The road to Sapa - a photo tour of northern Vietnam's minority heartland

Northern Vietnam near Bac Ha

The town of Sapa sits in the shadow of Mt Fansipan, Vietnam's highest peak, and has long been a popular destination for the adventurous traveller in search of spectacular scenery and an introduction to Vietnam's minority cultures.
Until now travel to this mountainous region of northern Vietnam has been something of a challenge, with overnight train journeys to and from the border town of Lao Cai the only practical option. The September 2014 opening of the new Hanoi-Lao Cai Highway, however, more than halves the driving time, meaning an early start from Hanoi could have you strolling through the rice terraces of Sapa by lunchtime. This is one of Vietnam's most scenically dramatic regions, as the images below attest, so this new driving option offers a fantastic opportunity to include Sapa as part of a classic Vietnam holiday.

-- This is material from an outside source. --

19.98], [-0.89, 9.38, 20.57], [-2.68, 11.02, 21.17], [0.89, 5.34, 2.09], [2.68, 3.67, 2.7], [0.89, 1.92, 3.28], [2.68, 0.23, 3.82], [0.89, 4.19, 4.36], [2.68, 2.48, 4.94], [0.89, 0.76, 5.51], [2.68, 4.74, 6.04], [0.89, 3.02, 6.61], [2.68, 1.31, 7.19], [0.91, 5.27, 7.76], [2.68, 3.6, 8.25], [0.87, 1.82, 8.82], [2.68, 0.09, 9.41], [0.98, 4.12, 10.04], [2.67, 2.3, 10.28], [0.84, 0.62, 11.29], [2.7, 4.76, 11.71], [4.0, 2.69, 12.13], [0.83, 4.56, 13.34], [2.69, 0.65, 13.45], [0.9, 2.12, 14.44], [2.68, 3.78, 14.84], [0.88, 5.48, 15.54], [2.7, 1.52, 16.01], [0.9, 3.21, 16.64], [2.68, 4.88, 17.18], [0.91, 0.91, 17.72], [2.69, 2.6, 18.3], [0.89, 4.3, 18.89], [2.69, 0.32, 19.44], [0.9, 1.99, 19.98], [2.68, 3.72, 20.57], [0.89, 5.37, 21.17], [0.9, 11.0, 2.09], [2.68, 9.32, 2.7], [0.9, 7.57, 3.28], [2.68, 5.89, 3.8], [0.9, 9.84, 4.38], [2.68, 8.13, 4.96], [0.9, 6.42, 5.51], [2.68, 10.37, 6.08], [0.89, 8.66, 6.64], [2.68, 6.96, 7.22], [0.88, 10.89, 7.76], [2.68, 9.2, 8.31], [0.87, 7.5, 8.92], [2.68, 5.85, 9.51], [0.84, 9.73, 10.05], [2.68, 8.06, 10.47], [0.9, 6.61, 11.62], [2.68, 10.31, 11.56], [2.67, 8.22, 12.77], [0.94, 10.02, 13.18], [2.68, 6.06, 13.79], [0.91, 7.69, 14.38], [2.7, 9.46, 14.89], [0.96, 11.14, 15.44], [2.7, 7.16, 16.06], [0.92, 8.85, 16.62], [2.69, 10.54, 17.17], [0.89, 6.57, 17.75], [2.69, 8.26, 18.32], [0.9, 9.94, 18.89], [2.68, 5.97, 19.44], [0.89, 7.64, 19.98], [2.68, 9.38, 20.58], [0.9, 11.02, 21.17], [4.47, 11.0, 2.09], [6.26, 9.32, 2.7], [4.47, 7.58, 3.28], [6.26, 5.89, 3.81], [4.47, 9.84, 4.38], [6.26, 8.13, 4.94], [4.46, 6.42, 5.5], [6.26, 10.38, 6.07], [4.48, 8.66, 6.64], [6.24, 6.96, 7.19], [4.49, 10.89, 7.76], [6.29, 9.22, 8.32], [4.5, 7.49, 8.92], [6.23, 5.82, 9.47], [4.52, 9.71, 10.04], [6.36, 8.05, 10.51], [4.48, 6.64, 11.66], [6.36, 10.34, 11.6], [6.27, 8.27, 12.83], [4.45, 9.99, 13.16], [6.38, 6.07, 13.71], [4.48, 7.68, 14.33], [6.21, 9.47, 14.95], [4.42, 11.15, 15.42], [6.27, 7.15, 16.04], [4.46, 8.85, 16.6], [6.23, 10.54, 17.19], [4.48, 6.57, 17.76], [6.26, 8.26, 18.3], [4.47, 9.94, 18.88], [6.27, 5.98, 19.45], [4.47, 7.64, 19.99], [6.26, 9.38, 20.57], [4.47, 11.02, 21.17], [1.52, 2.66, 12.23]]}, "run_times": ["search for forms and paths on the learned potential PET-MAD, 22 runs (107 to 161 atoms): 1 to 5,309 s each on 8 vCPUs (AMD EPYC, Intel Xeon).", "search for forms and paths on the learned potential PET-MAD, 2 runs (159 to 161 atoms): 1,875 to 6,124 s each on 16 vCPUs (AMD EPYC).", "r²SCAN relaxations of forms, paths and saddles in the DFT code, 88 runs (159 to 161 atoms): 210 to 4,200 s each on 16 vCPUs (AMD EPYC, AMD EPYC 9755, Intel Xeon).", "r²SCAN single point, with a search for lower electronic states, in the DFT code, 18 runs (107 to 160 atoms): 26 to 69 s each on one H200.", "PBEsol stresses of the perfect crystal, for its lattice, in the DFT code (1 atoms): 4 s on 16 vCPUs (AMD EPYC).", "PBEsol single point, with a search for lower electronic states, in the DFT code, 6 runs (107 to 160 atoms): 20 to 33 s each on one H200.", "RPBE stresses of the perfect crystal, for its lattice, in the DFT code (1 atoms): 5 s on 16 vCPUs (AMD EPYC).", "RPBE single point, with a search for lower electronic states, in the DFT code, 6 runs (107 to 160 atoms): 22 to 30 s each on one H200.", "PBEsol single point, with a search for lower electronic states, in the DFT code, 9 runs (159 to 161 atoms): 29 to 44 s each on one H100.", "RPBE single point, with a search for lower electronic states, in the DFT code, 9 runs (159 to 161 atoms): 31 to 45 s each on one H100.", "r²SCAN single point, with a search for lower electronic states, in the DFT code, 11 runs (161 atoms): 44 to 62 s each on one H100.", "PBEsol single point, with a search for lower electronic states, in the DFT code (160 atoms): 453 s on 16 vCPUs (AMD EPYC).", "RPBE single point, with a search for lower electronic states, in the DFT code (160 atoms): 482 s on 16 vCPUs (AMD EPYC).", "r²SCAN relaxations of forms, paths and saddles in the DFT code, 8 runs (107 to 108 atoms): 525 to 1,811 s each on 8 vCPUs (AMD EPYC, Intel Xeon).", "r²SCAN single point, with a search for lower electronic states, in the DFT code (108 atoms): 338 s on 16 vCPUs (AMD EPYC).", "PBEsol single point, with a search for lower electronic states, in the DFT code (108 atoms): 311 s on 8 vCPUs (AMD EPYC).", "RPBE single point, with a search for lower electronic states, in the DFT code (108 atoms): 339 s on 8 vCPUs (AMD EPYC)."]}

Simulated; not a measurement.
{"formula": "Pt6GaAl", "space_group": "P4/mmm", "property": "Bader charges", "method": {"name": "r²SCAN, with Bader's analysis of the density", "program": "our DFT code", "known_error": "In our tests on over 100 crystals, our DFT code's and VASP's mean charges of an element differed by 0.01 e in the median, and by about 0.3 e at most, in perchlorates, where our DFT code's match a calculation with all the electrons."}, "notes": ["Sites are numbered by element in the order of the structure's list, and are given only where an element's atoms differ by 0.05 e or more.", "A Bader charge is not an oxidation state: in a salt it's usually smaller, and in an alloy it also counts how the atoms share the space.", "Our own script averages the atoms' charges, and gives any maximum of the density on a bond between two like atoms of a non-metal or metalloid to those atoms.", "Electrons between the atoms, as in an electride, count as an atom's unless the density has a maximum there.", "The values leave out spin–orbit coupling."], "values": {"mean_charges_e": {"Pt": -0.53, "Ga": 0.97, "Al": 2.2}, "charges_of_unlike_sites_e": {"Pt1": -0.37, "Pt2": -0.66, "Pt3": -0.53}, "mean_basin_volumes_Å3": {"Pt": 17.2, "Ga": 10.4, "Al": 5.0}}, "structure": {"cell": {"a": 3.899, "c": 7.798}, "sites": [["Pt", "1a", 0, 0, 0], ["Pt", "1b", 0, 0, 0.5], ["Pt", "4i", 0, 0.5, 0.2531], ["Ga", "1c", 0.5, 0.5, 0], ["Al", "1d", 0.5, 0.5, 0.5]], "relaxed_in": "r²SCAN", "starting_structure": "a calculated one from the Alexandria database"}, "ground_state": {"method": "r²SCAN", "program": "our DFT code", "energy_above_hull_meV_per_atom": 15, "magnetic_order": "none"}, "run_times": {"this_property": ["Our DFT code, r²SCAN single point with Bader charges (8 atoms, 810 k-points): 21 s on 4 vCPUs (AMD EPYC)."]}}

The region of northern Vietnam around Sapa is also home to many of the country's 54 ethnic minorities, many of whom retain traditional customs and continue to wear the distinctive dress unique to each particular group. These include the Red and Black Dzao (also spelt Dao), the Black and Flower Hmong, the Giay, Pho Lu and Tay people. The slideshow of portraits below was taken by our clients, team members and friends.

Sapa Travel Guide

When to visit: The mountains of the north are at their best in spring and autumn, when the weather is most likely to be favourable and the rice terraces are at their most picturesque during the respective planting and harvesting seasons.

How long to stay: Two nights will allow plenty of time to explore Sapa town, and get out into the surrounding countryside to explore the fantastic rice terraces and meet the locals. A trip to a morning market at one of the more distant villages is highly recommended.

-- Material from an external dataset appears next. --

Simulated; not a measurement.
{"formula": "Co3Zn10", "space_group": "Fmm2", "property": "Bader charges", "method": {"name": "r²SCAN, with Bader's analysis of the density", "program": "our DFT code", "known_error": "In our tests on over 100 crystals, our DFT code's and VASP's mean charges of an element differed by 0.01 e in the median, and by about 0.3 e at most, in perchlorates, where our DFT code's match a calculation with all the electrons."}, "notes": ["Sites are numbered by element in the order of the structure's list, and are given only where an element's atoms differ by 0.05 e or more.", "A Bader charge is not an oxidation state: in a salt it's usually smaller, and in an alloy it also counts how the atoms share the space.", "Our own script averages the atoms' charges, and gives any maximum of the density on a bond between two like atoms of a non-metal or metalloid to those atoms.", "Electrons between the atoms, as in an electride, count as an atom's unless the density has a maximum there.", "The remaining notes are on the crystal's structure and ground state.", "r²SCAN puts the magnetic metals Cr, Fe and Co too low in energy beside many of their compounds, so one that has been made can seem unstable, most of all where that element is among its competing phases.", "r²SCAN can give a metal moments that are too large, or that the real one lacks, and can choose the wrong order."], "structure": {"cell": {"a": 12.513, "b": 12.413, "c": 8.811}, "sites": [["Co", "8c", 0, 0.1657, 0], ["Co", "8d", 0.0944, 0, 0.0721], ["Co", "8d", 0.1688, 0, 0.3331], ["Zn", "4a", 0, 0, 0.5302], ["Zn", "4a", 0, 0, 0.8165], ["Zn", "8c", 0, 0.1045, 0.2758], ["Zn", "8c", 0, 0.1934, 0.7151], ["Zn", "8d", 0.2029, 0, 0.6112], ["Zn", "16e", 0.1291, 0.1777, 0.4734], ["Zn", "16e", 0.1757, 0.1211, 0.8694], ["Zn", "16e", 0.1788, 0.1762, 0.1689]], "relaxed_in": "r²SCAN", "starting_structure": "a guess, made by putting other elements into another crystal's structure, and relaxing or resizing it with learned potentials"}, "values": {"mean_charges_e": {"Co": -0.21, "Zn": 0.06}, "charges_of_unlike_sites_e": {"Co1": -0.21, "Co2": -0.11, "Co3": -0.3, "Zn1": 0.04, "Zn2": 0.05, "Zn3": 0.08, "Zn4": 0.04, "Zn5": 0.08, "Zn6": 0.05, "Zn7": 0.09, "Zn8": 0.05}, "mean_basin_volumes_Å3": {"Co": 12.1, "Zn": 13.5}}, "ground_state": {"method": "r²SCAN", "program": "our DFT code", "energy_above_hull_meV_per_atom": 14, "magnetic_order": "ferromagnetic"}, "run_times": {"this_property": ["Our DFT code, r²SCAN single point with Bader charges (26 atoms, 256 k-points, spin-polarised): 2.5 min on 16 vCPUs (AMD EPYC)."]}}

How to get there: The new highway will cut journey times from Hanoi to around 6 hours, approximately half the previous time. Overnight trains will still operate between Hanoi and Lao Cai, the town on the Chinese border closest to Sapa, for those keen on a more romantic journey.

Where to stay: Accommodation in the Sapa region ranges from the delightful resort style of the upmarket Victoria property, through good value town-centre hotels such as the Sapa View andChau Long, to characterful local guesthouses and homesstays including the Topas Ecolodge and Namcang Riverside Lodge.

Good for: Outdoor adventure, whether you like to walk, hike or bike amongst glorious countryside this is the place for you. Longer trekking and biking expeditions can be arranged for the more adventurous.